When it comes to weightlifting within a gym environment, most individuals share commonly held goals; those being increments in size and enhancements in strength. The reasoning of weight loss is not often provided and isn’t commonly associated with lifting weights. Research investigations are now starting to provide evidence to the contrary.
Previously, the common notion was that if you wanted to lose weight then you literally had to strap yourself to a piece of cardio equipment and stay there for hours upon end. Strength training and weight loss weren’t even mentioned in the same sentence.
Although there’s no denying the link between cardio and weight loss, research is now suggesting that there is the potential for a greater link between weightlifting and weight loss. This really does provide food for thought, (excuse the pun) and opens up a whole new aspect of effective weight loss.
So why does strength training have the ability to offer greater weight loss? Quite simply, weightlifting enhances an individual’s metabolism level, not just during the workout but post-workout also. It provides a win-win scenario in that not only are you burning fat stores, but you’re also laying down and replacing them with lean muscular mass. From an aesthetic point of view, eventually your physique over a period of time will appear toned.
So far so good? So how can you implement this change and what should your strength training regime consist of? When starting out, your program should include large muscle groups, both upper and lower body and big compound movements that involve movement through a number of joints. Exercise examples include squats and deadlifts for the lower body and bench press and lateral pulldowns for the upper body. These large movements will burn greater calories compared to smaller, isolation exercises.
The harder you work during your strength training sessions, the greater the calorific expenditure will take place. With this in mind select a weight which will challenge you and limit your repetitions.

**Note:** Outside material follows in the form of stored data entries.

First-principles data

With PBE+D3, we obtain for hcp technetium a unit-cell parameter a of 2.730 Å and a unit cell dimension c of 4.368 Å. Measurements on it find a = 2.74, c = 4.399 Å (hcp, 293 K).
Calculations on WOCl4 (I4) with optB86b-vdW yield a unit-cell parameter a of 8.462 Å and a unit cell dimension c of 3.896 Å. In experiments on it, a = 8.463, c = 3.989 Å (tetragonal, X-ray powder diffraction).
With r2SCAN+rVV10, we obtain for hexagonal perovskite Ta4Ba5O15 a unit-cell parameter a of 5.780 Å and a unit cell dimension c of 11.781 Å. As measured, Ta4Ba5O15 (P-3m1) has a = 5.79, c = 11.75 Å (Ta4Ba5O15 type).
With RPBE, we obtain for Mn3Si (Fm-3m) a unit-cell parameter a of 5.691 Å. In the lab, it shows a = 5.728 Å (DO3, powder, X-ray diffraction).
With BLYP, we obtain for Sn7Ru3 (Im-3m) a unit-cell parameter a of 9.682 Å. Experimentally, Sn7Ru3 (Im-3m) has a = 9.351 Å (Ir3Sn7 type (D8f)).
Calculations on gray arsenic (R-3m) with HSEsol (remark: it relaxed far from the starting structure) yield a unit-cell parameter a of 3.544 Å and a unit cell dimension c of 14.959 Å. Experiment gives it a = 3.76, c = 10.555 Å (arsenic structure, 299 K, X-ray diffraction).
Calculations on high-temperature Ru2Ge3 with revTPSS yield a unit-cell parameter a of 5.711 Å and a unit cell dimension c of 9.218 Å. When it is measured, a = 5.709 Å (tetragonal Ru2Si3 type, x-ray diffraction).
With rev-vdW-DF2, we obtain for Ba2CuTeO6 (C2/m) a unit-cell parameter a of 10.338 Å, a unit cell dimension b of 5.722 Å, a unit cell dimension c of 10.206 Å and a β of 107.36 °.
Calculations on Ta2Tl4S11 (P-1) with PBEsol yield a unit-cell parameter a of 7.678 Å, a unit cell dimension b of 8.835 Å, a unit cell dimension c of 13.168 Å, a unit cell angle ∠(b, c) of 73.09 °, a β of 88.91 ° and a unit cell angle ∠(a, b) of 85.88 °.
With r2SCAN+D3, we obtain for AlB2-type chromium diboride a unit-cell parameter a of 2.953 Å and a unit cell dimension c of 3.061 Å. In the lab, it shows a = 2.973, c = 3.071 Å.
With B3LYP, we obtain for Hg3AsS4Cl (P63mc) (remark: it relaxed far from the starting structure) a unit-cell parameter a of 7.631 Å and a unit cell dimension c of 10.701 Å. Measurements on Hg3AsS4Cl (P63mc) find a = 7.451, c = 9.003 Å (hexagonal).
With B3LYP, we obtain for SnAg2BaS4 (I222) a unit-cell parameter a of 6.939 Å, a unit cell dimension b of 7.537 Å and a unit cell dimension c of 8.429 Å. As measured, it has a = 6.854, b = 7.127, c = 8.117 Å (diffraction, on the paper's own axes).
Calculations on Ba5(BO3)3F (Pnma) with r2SCAN+rVV10 yield a unit-cell parameter a of 7.562 Å, a unit cell dimension b of 14.706 Å and a unit cell dimension c of 10.274 Å. In the lab, Ba5(BO3)3F (Pnma) shows a = 7.608, b = 14.83, c = 10.287 Å (orthorhombic, Sr5(BO3)3F type, Pnma setting, X-ray diffraction, on the paper's own axes).
Calculations on Zn2Mo3O8 (P63mc) with vdW-DF3-opt2 yield a unit-cell parameter a of 5.777 Å and a unit cell dimension c of 9.941 Å. In experiments on it, a = 5.782, c = 9.934 Å (293 K, diffraction).
With BEEF-vdW, we obtain for Ti2GeC MAX phase (P63/mmc) a unit-cell parameter a of 3.091 Å and a unit cell dimension c of 12.999 Å. In experiments on Ti2GeC (P63/mmc), a = 3.07, c = 12.93 Å (MAX phase).
Calculations on T′-phase neodymium copper oxide with r²SCAN yield a unit-cell parameter a of 3.947 Å and a unit cell dimension c of 12.258 Å. Measurements on it find a = 3.944 Å (tetragonal).
With optB86b-vdW, we obtain for molybdenum(II) iodide (MoI2) (Cmce) a unit-cell parameter a of 15.766 Å, a unit cell dimension b of 12.598 Å and a unit cell dimension c of 12.589 Å. In the lab, it shows a = 15.803, b = 12.562, c = 12.562 Å (diffraction, on the paper's own axes).
Calculations on InKSe2 (C2/c) with r²SCAN yield a unit-cell parameter a of 11.546 Å, a unit cell dimension b of 11.551 Å, a unit cell dimension c of 15.736 Å and a β of 100.53 °.
Calculations on BaY2ZnO5 (Pnma) with PBE yield a unit-cell parameter a of 12.407 Å, a unit cell dimension b of 5.745 Å and a unit cell dimension c of 7.139 Å. As measured, it has a = 7.07, b = 12.337, c = 5.709 Å (orthorhombic green phase (BaY2CuO5 type), (Pbnm setting, x-ray powder Rietveld refinement, on the paper's own axes).
With revPBE+D3, we obtain for willemite (zinc orthosilicate) a unit-cell parameter a of 14.037 Å and a unit cell dimension c of 9.368 Å. In experiments on it, a = 13.94, c = 9.309 Å (willemite (phenacite type), 298 K, X-ray diffraction).
With PBEsol, we obtain for CeS (Fm-3m) a unit-cell parameter a of 5.601 Å. Experiment gives CeS (Fm-3m) a = 5.78 Å (NaCl type).
With r2SCAN-L, we obtain for 2H-tungsten(IV) selenide (P63/mmc) a unit-cell parameter a of 3.327 Å and a unit cell dimension c of 13.711 Å. In the lab, it shows a = 3.287, c = 12.983 Å (2H hexagonal, powder, 300 K, synchrotron XRD).
Calculations on Gd4GaSbS9 (Aea2) with HSEsol yield a unit-cell parameter a of 13.452 Å, a unit cell dimension b of 13.794 Å and a unit cell dimension c of 14.077 Å. In the lab, it shows a = 13.573, b = 13.896, c = 14.098 Å (293 K, diffraction, on the paper's own axes).
With MS2, we obtain for Th3P4-type La3Se4 a unit-cell parameter a of 9.023 Å. Measurements on it find a = 9.048 Å (Th3P4 type).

There’s absolutely no point in lifting a weight up and down 20 times with ease. Select a heavier weight whilst maintaining good form and challenge yourself.

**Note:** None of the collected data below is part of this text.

When RhNi2Al3 in P-3m1, No. 164 is calculated with LAK, the DOS near E_F (about ±0.2 eV) is 0.574 states/eV per atom.
We ran DFT (LDA) on AgSn2 in Fm-3m (remark: doubtful) and found that its DOS near E_F (about ±0.2 eV) is 0.531 states/eV per atom and its average band velocity magnitude at E_F is 10.35 10⁵ m/s.
We ran DFT-PBE on Os2CdZn4Ga in R-3m and found that its DOS near E_F (about ±0.2 eV) is 0.391 states/eV per atom.
When Fe3CoB4 in Pm, No. 6 (uniaxial strain ε = +2% along [001]) is calculated with BLYP, the DOS near E_F (about ±0.2 eV) is 0.663 states/eV per atom, the spin polarization ratio near the Fermi energy is -66.39 % and the maximum spin magnetic moment on a single atom is 1.358 μB.
When CoV2RuO6 in R3, No. 146 is calculated with DFT-r2SCAN (remark: doubtful), the DOS near E_F (about ±0.2 eV) is 0.446 states/eV per atom, the spin polarization ratio near the Fermi energy is 99.99 % and the maximum spin magnetic moment on a single atom is 2.530 μB.
When B2 ruthenium monoaluminide (uniaxial strain ε = +0.8% along [001]) is calculated with DFT-PBEsol, the DOS near E_F (about ±0.2 eV) is 0.781 states/eV per atom, the average band velocity magnitude at E_F is 5.639 10⁵ m/s, the strain energy per atom is 0.614 meV/atom and the stress along the uniaxial loading direction (positive for tension) is 1.929 GPa.
We ran DFT-PBEsol on TaTi2N3 in R32, No. 155 and found that its DOS near E_F (about ±0.2 eV) is 0.741 states/eV per atom.
We ran BLYP on elemental silver in Fm-3m, No. 225 and found that its DOS near E_F (about ±0.2 eV) is 0.277 states/eV per atom, its average band velocity magnitude at E_F is 14.29 10⁵ m/s, its Drude ħω_p (rms average over x, y and z) is 8.898 eV and its directionally averaged resistivity–mean free path product is 9.068 10⁻¹⁶ Ω m². When Ag (Fm-3m) is measured, the plasma energy is 9 eV.
We ran DFT-PBE on a sheet of VZrSe4 and found that its DOS near E_F (about ±0.2 eV) is 0.502 states/eV per atom, its spin polarization ratio near the Fermi energy is 82.00 % and its maximum spin magnetic moment on a single atom is 1.233 μB.
When beta-Ti3Au is calculated with LDA (VWN) (remark: doubtful: the average over energy may be far from the value at the Fermi level itself, and can even change the other way), the DOS near E_F (about ±0.2 eV) is 1.007 states/eV per atom.
We ran LDA+SOC on VIrSi2 in Pmc21 (remark: doubtful: the average over energy may be far from the value at the Fermi level itself, and can even change the other way) and found that its DOS near E_F (about ±0.2 eV) is 0.527 states/eV per atom.
When ScNbSe4 in P-6m2, No. 187 is calculated with DFT (LDA), the DOS near E_F (about ±0.2 eV) is 1.012 states/eV per atom.
We ran DFT-r2SCAN on fluorite-type PtSn2 (-1.6% isotropic strain within the (001) plane) and found that its DOS near E_F (about ±0.2 eV) is 0.298 states/eV per atom and its average band velocity magnitude at E_F is 9.569 10⁵ m/s.
When NbTaCSi in R3m, No. 160 (lattice parameters set to HfTaCSi values) is calculated with rev-vdW-DF2, the DOS near E_F (about ±0.2 eV) is 0.692 states/eV per atom and the average band velocity magnitude at E_F is 4.857 10⁵ m/s.
When ordered HgSe0.5Te0.5 in R-3m, No. 166 is calculated with DFT-PBEsol, the DOS near E_F (about ±0.2 eV) is 0.601 states/eV per atom and the average band velocity magnitude at E_F is 6.263 10⁵ m/s.
When TaNb2CN2 in Imm2 (-1% biaxial strain in the (010) plane) is calculated with DFT-PBE, the DOS near E_F (about ±0.2 eV) is 0.352 states/eV per atom, the strain energy per atom is 4.364 meV/atom and the mean in-plane normal stress in the tension-positive convention is -6.308 GPa.
We ran LAK on rock-salt AlAs in Fm-3m (+1.5% biaxial strain in the (001) plane) and found that its DOS near E_F (about ±0.2 eV) is 0.367 states/eV per atom, its average band velocity magnitude at E_F is 7.262 10⁵ m/s, its strain energy per atom is 5.109 meV/atom and its mean in-plane normal stress in the tension-positive convention is 2.839 GPa.
When NiCu in P-6m2 (-3% biaxial strain in the (0001) plane, other dimensions held) is calculated with DFT-PBEsol (remark: doubtful), the DOS near E_F (about ±0.2 eV) is 1.155 states/eV per atom, the strain energy per atom is 33.78 meV/atom and the mean in-plane normal stress in the tension-positive convention is -17.59 GPa.
When Ti2ZrWSi4 in Pm, No. 6 is calculated with r2SCAN+rVV10, the DOS near E_F (about ±0.2 eV) is 0.493 states/eV per atom.
When Ge3C in C2/m, No. 12 is calculated with GFN1-xTB (tight binding), the DOS near E_F (about ±0.2 eV) is 0.245 states/eV per atom.
When Pd3AuSn2 in P-3m1, No. 164 (uniaxial strain ε = -1% along [1-100]) is calculated with DFT-PBEsol, the DOS near E_F (about ±0.2 eV) is 0.347 states/eV per atom, the strain energy per atom is 0.415 meV/atom and the stress along the uniaxial loading direction (positive for tension) is -0.860 GPa.
We ran DFT-r2SCAN on Au3CuSn4 in C2/m and found that its DOS near E_F (about ±0.2 eV) is 0.317 states/eV per atom.
We ran r2SCAN+rVV10 on AgCuAl2 in P-6m2, No. 187 (under biaxial strain of +3% in the (10-10) plane, other dimensions fixed) and found that its DOS near E_F (about ±0.2 eV) is 0.239 states/eV per atom, its strain energy per atom is 21.45 meV/atom and its mean in-plane normal stress in the tension-positive convention is 7.138 GPa.
We ran DFT-r2SCAN on HfNb2 in Fd-3m, No. 227 and found that its DOS near E_F (about ±0.2 eV) is 1.855 states/eV per atom.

As highlighted above, never substitute good form for additional resistance. The ultimate outcome will be injury whether tomorrow or further down the line. Lift slowly and effectively, feeling the muscle contract with each lift and always ensure you are in complete control. The longer your muscles spent under contraction, the greater the energy expenditure you will experience.
Although weightlifting offers the potential to burn greater calories don’t forget about your cardio workouts. Remember, variety is the spice of life so why not perform both. Cardio also offers many additional benefits other than weight loss alone. Although textbook practice suggests weights before cardio, everyone is unique and responds differently to exercise, so spend some time getting to know your body and what works best for you.
The purpose of this article was to introduce weightlifting to an audience that would normally only opt for cardio. Weightlifting offers many benefits and can be an enjoyable and challenging way to undertake exercise. If you are looking to loose weight as an end goal then both cardio and strength training are deserving of recognition.
Before signing off, it’s important to note that strength training places enhanced demands on your musculoskeletal system, so if you have any worries or concerns be sure to consult with your GP prior to any exercise.